While the struggle for survival in the market-place might at times be fierce, it's not a free for all. Competition must remain within lawful bounds, warns FSP Business.

So if your competitor spreads misinformation against your business; markets his product as similar to or as good as yours; and misleads customers into thinking that his product is your more famous product, it's deemed unlawful competition.

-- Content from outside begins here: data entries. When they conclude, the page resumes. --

Calculated properties

AlGaIn4Se3Te3, two-dimensional structure / PBEsol / electron effective mass 0.15 m0
TaGe2 in I4/mmm, +3% uniaxial strain along [100] / PET-OMat-S (machine-learned potential) / strain-induced change in total energy 5.209 meV/atom / stress along the uniaxial loading direction (positive for tension) 3.439 GPa
Br2Te in No. 136, at a pressure of 4 GPa / r2SCAN+D3(BJ) / atomic volume 33.7 Å³ per atom
CoSiV in No. 216, -1% (001) biaxial strain / PBEsol / directionally averaged hole effective mass (harmonic mean) 0.661 m0 / strain-induced change in total energy 3.130 meV/atom / mean in-plane stress (negative in compression) -3.852 GPa
SnTe3Zn2 in No. 139 / PET-MAD-S 1.6 (machine-learned potential) / minimum optical phonon frequency ω_min at the Γ point (imaginary modes negative) -68.24 1/cm
CaSnS3 in P4mm, on the lattice of CaTiS3 / PBE / density of electronic states g(E) within roughly 0.2 eV on either side of the Fermi level 0.141 states/eV per atom
B6TaW2 in No. 191 / PBEsol / atomic volume 8.8 Å³ per atom
CaCd2S3 in No. 65 / PBEsol / formation energy from the elements -0.79 eV per atom
A7 Sb / PBEsol / crystal density 6.761 g/cm3 / average distance from each atom to its closest neighbor 2.930 angstrom / lattice parameter along the a axis 4.325 angstrom / cell length c 11.07 angstrom / avg. NN distance at the Sb site (6 neighbors) 3.116 angstrom; vs experimental value: density = 6.68 g/cm³ (grey, 293 K), a = 4.307, c = 11.273 Å (A7, 299 K)
Ni4Pt3RuSi8 in No. 6 / PET-OMat-S (machine-learned potential) / polycrystalline shear modulus in the Voigt-Reuss-Hill approximation 59.46 GPa / E_Hill 159.8 GPa / VRH Poisson's ratio 0.344 / aggregate compressional wave velocity VP 5.360 km s⁻¹ / aggregate shear-wave velocity VS 2.613 km s⁻¹ / θD from elastic constants 365.7 K
CdHgSeTe in No. 156 / r²SCAN (remark: doubtful: the gap is so narrow that the bands may be crossed or inverted) / calculated lowest direct bandgap 0.017 eV
S4V3 in No. 176, +1.6% axial strain in the [11-20] direction / r²SCAN / calculated band gap Eg 0.00 eV
Co3Fe4Pd in No. 229 / LDA / density of electronic states g(E) within roughly 0.2 eV on either side of the Fermi level 1.218 states/eV per atom / electron spin polarization in an energy window around EF -74.71 % / maximum local spin moment 2.663 μ_B
CN2TaTi2 in No. 156 / PBE / net magnetic moment μ 0.21 μB/atom
Br3CrIn in No. 14 / LDA / net magnetic moment μ 0.80 μB/atom
Al2AsSb in No. 160 / PBEsol / minimum optical phonon frequency ω_min at the Γ point (imaginary modes negative) 41.89 1/cm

methylated amorphous SiO2 as a model for SiOCH, with 2.8 Si–CH3 nm⁻² and 1.4 OH nm⁻², pentakis(dimethylamido)tantalum adsorbed on a full inhibitor layer of acetic acid (bound by AcOH + OH* → C2H3O2* + H2O; 0.7 per nm²), 1.45 nm² cell, gas at 10 Pa by transition-state theory on r²SCAN+rVV10 (remark: not checked against measurements; one patch of a glass that a learned potential made; the slab may have a lower form; with estimated vibrations) -> log10 of the equilibrium fractional coverage by the intact molecule, ignoring reactions (250 °C) -10.5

DFT results

PBE+D3(BJ) predicts that a two-dimensional crystal of BiSbS3 (No. 8) (2-layer) has a cleavage energy E_cl of 0.35 J m⁻².
RPBE predicts that Fe3Ta (No. 225) has a net magnetization of 1.29 μB per atom.
GW (G₀W₀@PBE) predicts that AlInPAs (I212121) has a theoretical E_g of 1.87 eV.
PBE+D3(BJ) gives a sheet of In2SbBi (P4mm) (2 layers) (remark: doubtful) a vacuum work function of 4.10 eV.
DFT-LDA predicts that the (010) surface of Bi2Sb2Se3Te3 (C2/m) (8.4 Å film) has an E_vac − E_VBM of 4.75 eV.
DFT (PBE) gives HgSbAsO6 (P312) a bulk modulus B of 111 GPa.
PBE+D3(BJ) gives a two-dimensional crystal of ordered HfS1.5Se0.5 (No. 8) (2-layer) a theoretical minimum direct band gap of 0.815 eV.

The big question now is if you have any recourse?

Yes you do.

In fact, you have two options you can use to stop your rival from competing against you unlawfully

Two ways to put a stop to a rival business' unlawful competition

According to The Labour Law for Managers Loose Leaf Service, there are two options you can explore when a rival is competing against you unlawfully:

#1: Obtain an interdict: The first thing you need to do is to put a stop to your rival's unlawful activities. To do this, you'll have to get an interdict from the court restraining your rival from doing what he's been doing.

The court will grant the order if you can show that his competitive behaviour goes beyond what the law permits and threatens to cause you or your business harm.

#2: Recover damages: Alternatively, or in addition to an interdict, you may wish to recover damages for any financial losses that your business has suffered as a result of the unlawful competition. You'll then need to prove all the elements that are required for delictual liability.

These elements include

  • Unlawful conduct (the competitive behaviour isn't merely robust or even unfair, but unlawful)
  • Fault (he's acting with deliberate intent to cause harm, or negligently, that is, he should foresee the harm)
  • Damage (financial harm to you or your business)
  • Causation (the harm is caused by the conduct about which you are complaining.

If you can prove these things, the court will order your rival to pay you compensation that will place you in the financial position you would have been in had the unlawful conduct not been committed.

Well there you have it. These are the two ways you can stop a rival company from competing against you unlawfully.